First of all, I have always painted in layers. In acrylics the layers  of values, masses and glazes could be countless. In oils less so due to the drying time.  Imagine if you will, putting thirty hours or more into a large work only to realize something early on has gone awry. Imagine that as the work nears it’s end, each brush stroke becomes more and more of a risk that you will make a mistake that might ruin your painting. Or you might paint yourself into a corner that you don’t know how to get out of, find mistakes that it is too late to correct and suddenly the piece has become a frustration to you. Eventually you decide it’s time to leave well enough alone. After all you’ve always heard how it’s not good to overwork a painting.

Enter Photoshop (or whatever your favorite painting software is at the moment.) If you learn how to use layers right, it is practically non destructive. Any thing that you try, any change that you make, can be undone at any stage of your process. It can be redone too as long as you didn’t delete your layer.  If you haven’t mastered layers yet. I urge you to do so. Learn how to use them, group them, move them, link them, mask them and every other thing that can be done with them and I promise you, you will not regret the time you put into it.

Now that I can paint without fear of losing the groundwork that I lay down in a specific piece, I find myself more daring and better able to find what’s wrong and fix it. You learn from “fixing” mistakes, not making them.

Granted, until now I have mostly been digitally painting the illustrations. But I noticed the difference in my drawing skills in the past few months (all on the Wacom Intuous 4 tablet.) I felt my understanding grow  in the various disciplines for creating an image and found my inner painter, begging to try something more complex. Here is the results. No Photoshop tricks, no grids, no tracing. Just a reference photo to look at, the painting tools and layers.

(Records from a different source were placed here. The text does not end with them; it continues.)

Machine-learning estimates for possibly hypothetical materials:

At the ML-HSE06 level, the CrPaO$_{4}$(010) surface in No. 12 (from the bulk band edges) shows an ionisation energy of 6.3 eV.
At the ML-r2SCAN+rVV10 level, the Tl$_{2}$SrCeS$_{4}$(131) surface in No. 10 (from the bulk band edges) shows an ionisation energy of 4.6 eV.
At the ML-r²SCAN level, the (01-12) surface of SrW6O12 in R-3 (from the bulk band edges) shows an ionisation energy of 5.4 eV.
At the ML-HSE06 level, the (H$_{3}$O)$_{2}$TiCl$_{6}$(11$\bar{2}$) surface in No. 15 (from the bulk band edges) shows an ionisation energy of 8.1 eV.
According to ML-HSE06, the (111) surface of monoclinic YNaCs2I6 in P21/c (from the bulk band edges) has an ionisation energy of 6.7 eV.
At the ML-r²SCAN level, the F$_{2}$ScN$_{3}$(30$\bar{1}$) surface in No. 15 (from the bulk band edges) shows an ionisation energy of 7.1 eV.
At the ML-HSE06 level, the Li$_{3}$Ni$_{5}$O$_{10}$(001) surface in No. 1 (from the bulk band edges) shows an ionisation energy of 6.1 eV.
At the ML-HSE06 level, the GaAlWO$_{6}$(010) surface in No. 15 (from the bulk band edges) shows an ionisation energy of 8.0 eV.
At the ML-r²SCAN level, the Sr$_{2}$MgGe$_{3}$B$_{3}$O$_{12}$(101) surface in No. 71 (from the bulk band edges) shows an ionisation energy of 5.5 eV.
At the ML-HSE06 level, the (100) surface of Rb2LiCsO4 in P21/m (from the bulk band edges) shows an ionisation energy of 3.1 eV.
At the ML-HSE06 level, the Zn$_{2}$TaN$_{3}$(21$\bar{3}$0) surface in No. 186 (from the bulk band edges) shows an ionisation energy of 5.7 eV.
At the ML-r²SCAN level, the TaBO$_{4}$(105) surface in No. 141 (from the bulk band edges) shows an ionisation energy of 8.1 eV.
At the ML-r²SCAN level, the C$_{9}$H$_{9}$ClO$_{3}$(10$\bar{1}$) surface in No. 4 (from the bulk band edges) shows an ionisation energy of 5.8 eV.
At the ML-r²SCAN level, the CdAl$_{2}$O$_{4}$(10$\bar{1}$1) surface in No. 148 (from the bulk band edges) shows an ionisation energy of 7.0 eV.
At the ML-HSE06 level, the C$_{21}$H$_{36}$O$_{8}$(010) surface in No. 1 (from the bulk band edges) shows an ionisation energy of 6.2 eV.
At the ML-HSE06 level, the CaBe$_{2}$Sb$_{2}$(10$\bar{1}$2) surface in No. 164 (from the bulk band edges) shows an ionisation energy of 4.0 eV.
According to ML-HSE06, the BaBi$_{2}$Te$_{4}$(130) surface in No. 63 (from the bulk band edges) has an ionisation energy of 4.8 eV.
At the ML-HSE06 level, the (110) surface of K2TlMoF6 in P21/c (from the bulk band edges) shows an ionisation energy of 5.0 eV.
At the ML-r2SCAN+rVV10 level, the C$_{4}$H$_{5}$KO$_{2}$(100) surface in No. 15 (from the bulk band edges) shows an ionisation energy of 5.2 eV.
According to ML-HSE06, the Ni$_{2}$GeS$_{4}$(121) surface in No. 62 (from the bulk band edges) has an ionisation energy of 6.7 eV.
According to ML-r2SCAN+rVV10, the KYSnS$_{4}$(10$\bar{1}$) surface in No. 4 (from the bulk band edges) has an ionisation energy of 5.8 eV.
According to ML-HSE06, the NaK$_{2}$Sc(PO$_{4}$)$_{2}$(20$\bar{2}$1) surface in No. 164 (from the bulk band edges) has an ionisation energy of 6.6 eV.
At the ML-r²SCAN level, the CaPr$_{2}$Ta$_{2}$N$_{6}$(001) surface in No. 139 (from the bulk band edges) (remark: 4f levels left out) shows an ionisation energy of 2.7 eV.
At the ML-HSE06 level, the NaClO$_{3}$(110) surface in No. 33 (from the bulk band edges) shows an ionisation energy of 8.1 eV.
According to ML-HSE06, the La$_{3}$Sc$_{2}$AlO$_{9}$(010) surface in No. 14 (from the bulk band edges) has an ionisation energy of 6.6 eV.
According to ML-r2SCAN+U, the K$_{4}$CoO$_{4}$(10$\bar{1}$) surface in No. 2 (from the bulk band edges) has an ionisation energy of 3.1 eV.
At the ML-r²SCAN level, the (01$\bar{1}$2) surface of icosahedral boron arsenide (B$_{6}$As) (from the bulk band edges) shows an ionisation energy of 6.2 eV.
According to ML-r²SCAN, the (10-110) surface of Ba2CaGa6O12 in R-3c (from the bulk band edges) has an ionisation energy of 6.6 eV.
At the ML-HSE06 level, the Ca(N$_{3}$)Br(001) surface in No. 11 (from the bulk band edges) shows an ionisation energy of 7.6 eV.
At the ML-HSE06 level, the Al$_{2}$BiSb(105) surface in No. 122 (from the bulk band edges) shows an ionisation energy of 4.9 eV.
At the ML-HSE06 level, the K$_{6}$Be$_{2}$GeSe$_{12}$(100) surface in No. 64 (from the bulk band edges) shows an ionisation energy of 5.1 eV.
At the ML-r2SCAN+rVV10 level, the In$_{4}$Hg$_{7}$P$_{4}$Se$_{9}$S$_{4}$(010) surface in No. 2 (from the bulk band edges) shows an ionisation energy of 5.7 eV.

 I am no master portraitist, but this is the best portrait that I have yet to paint.
I WILL get back to painting with actual paint eventually. It will be at least after the first Chase and Pip book is out, more likely after the second one is complete.  But I am confident that when I do get back to traditional painting, I will have learned some valuable skills to count on. I look forward to seeing the results.

Digital Portrait, Ashley Buffinet Hester, my youngest daughter.